And, as our colleague Michael Ledeen has reminded us, Santorum has a strong understanding of the major threat Iran is to the national security of the entire West, not just Israel and the United States. And he had that comprehension before anyone else, when saying this out loud was not particularly popular. As Ledeen writes:
Mr. Santorum believes the United States must lead the struggle for freedom throughout the world, on grounds of morality and national security, which he believes go hand in hand. He does not like the drift away from leadership and engagement in that struggle, especially under President Obama.
For these reasons, I would hope that if Mitt Romney becomes the nominee and somehow wins the presidency, he would appoint Santorum head of the National Security Council and John Bolton secretary of State. The two would be a strong and tough team that could change our disastrous foreign policy and finally develop one that would gain respect for our country throughout the world. But such a comprehension does not mean Santorum can win the White House in a general election.
The point has been well made by Kathleen Parker, who writes:
He’s so far out of step with the majority of Americans that he can’t hope to win the votes of moderates and independents so crucial to victory in November. The Republican Party’s insistence on conservative purity, meanwhile, will result in the cold comfort of defeat with honor and, in the longer term, potential extinction.
You can agree with Santorum’s total opposition to abortions for women in any case whatsoever, but if you look at how so many Republican women bolted in anger against the GOP when informed last week of the proposed Virginia legislation that would have forced vaginal insertion of a probe into a woman’s body, you get an indication of how national adoption of Santorum’s policies would create a storm. As Parker wrote:
When did Republicans, who supposedly believe in less government intervention, begin thinking that invading a person’s body against her will was remotely acceptable?
The debate with a Santorum candidacy would focus on his social views, and be about contraception, Catholic views of birth control, state enforced vaginal penetration of women’s bodies before abortion, and generally about Santorum himself.

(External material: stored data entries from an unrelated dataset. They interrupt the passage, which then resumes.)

DFT results

Ba3In2WO9 (P-3m1) | r2SCAN shifted to the HSE06 gap | optical absorption edge at 1 μm⁻¹ (direct transitions only) 3.96 eV | calculated onset–gap separation (E_onset − E_gap) 0.09 eV | optical absorption edge at 10 μm⁻¹ (direct transitions only) 4.89 eV | direct absorption coefficient at 589 nm 0.00 per μm | ideal solar cell efficiency for a 0.5 μm thick absorber with direct absorption only 0.1 %
C₁₁H₁₆Cl₂N₂OPdS (P-1) | r2SCAN+rVV10 shifted to the HSE06 gap | optical absorption edge at 1 μm⁻¹ (direct transitions only) 3.55 eV | calculated onset–gap separation (E_onset − E_gap) 0.03 eV | optical absorption edge at 10 μm⁻¹ (direct transitions only) 3.57 eV | direct absorption coefficient at 589 nm 0.00 per μm | ideal solar cell efficiency for a 0.5 μm thick absorber with direct absorption only 1.1 %
Tl₂BiAuBr₆ (P1) | r2SCAN shifted to the HSE06 gap + spin-orbit coupling | optical absorption edge at 1 μm⁻¹ (direct transitions only) 2.95 eV | calculated onset–gap separation (E_onset − E_gap) 0.26 eV | optical absorption edge at 10 μm⁻¹ (direct transitions only) 3.03 eV | direct absorption coefficient at 589 nm 0.00 per μm | ideal solar cell efficiency for a 0.5 μm thick absorber with direct absorption only 4.7 %
ordered Ga₁.₅Al₀.₅O₃ (R-3) | r2SCAN shifted to the HSE06 gap | optical absorption edge at 1 μm⁻¹ (direct transitions only) 5.46 eV | calculated onset–gap separation (E_onset − E_gap) 0.18 eV | optical absorption edge at 10 μm⁻¹ (direct transitions only) 6.22 eV | direct absorption coefficient at 589 nm 0.00 per μm | ideal solar cell efficiency for a 0.5 μm thick absorber with direct absorption only 0.0 %
LiSCN (lithium rhodanide) (Pnma) | r2SCAN shifted to the HSE06 gap | optical absorption edge at 1 μm⁻¹ (direct transitions only) 5.32 eV | calculated onset–gap separation (E_onset − E_gap) 0.63 eV | optical absorption edge at 10 μm⁻¹ (direct transitions only) 5.57 eV | direct absorption coefficient at 589 nm 0.00 per μm | ideal solar cell efficiency for a 0.5 μm thick absorber with direct absorption only 0.0 %
RbAgAc2F8 (Pmmm) | r2SCAN shifted to the HSE06 gap | optical absorption edge at 1 μm⁻¹ (direct transitions only) 7.70 eV | calculated onset–gap separation (E_onset − E_gap) 2.29 eV | optical absorption edge at 10 μm⁻¹ (direct transitions only) 8.02 eV | direct absorption coefficient at 589 nm 0.00 per μm | ideal solar cell efficiency for a 0.5 μm thick absorber with direct absorption only 0.0 %
RbPa(BO3)2 (C2/c) | r2SCAN shifted to the HSE06 gap | optical absorption edge at 1 μm⁻¹ (direct transitions only) 5.27 eV | calculated onset–gap separation (E_onset − E_gap) 0.11 eV | optical absorption edge at 10 μm⁻¹ (direct transitions only) 5.70 eV | direct absorption coefficient at 589 nm 0.00 per μm | ideal solar cell efficiency for a 0.5 μm thick absorber with direct absorption only 0.0 %
CaMnTeO6 (P-31c) | r2SCAN+U shifted to the HSE06 gap | optical absorption edge at 1 μm⁻¹ (direct transitions only) 4.36 eV | calculated onset–gap separation (E_onset − E_gap) 0.05 eV | optical absorption edge at 10 μm⁻¹ (direct transitions only) 4.52 eV | direct absorption coefficient at 589 nm 0.00 per μm | ideal solar cell efficiency for a 0.5 μm thick absorber with direct absorption only 0.0 %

Forgotten will be the economy, jobs, unemployment, and foreign policy. The Democrats will simply make sure of this. Democrats will charge, falsely of course, that Republicans are campaigning against birth control, and to bolster their charge, they will pull out of the hat Santorum’s own complicated and difficult-to-understand views that he has expressed in the past. As Parker says, just look at the math. Sixty-seven percent of women are Democrats or independents, and more of them vote than men.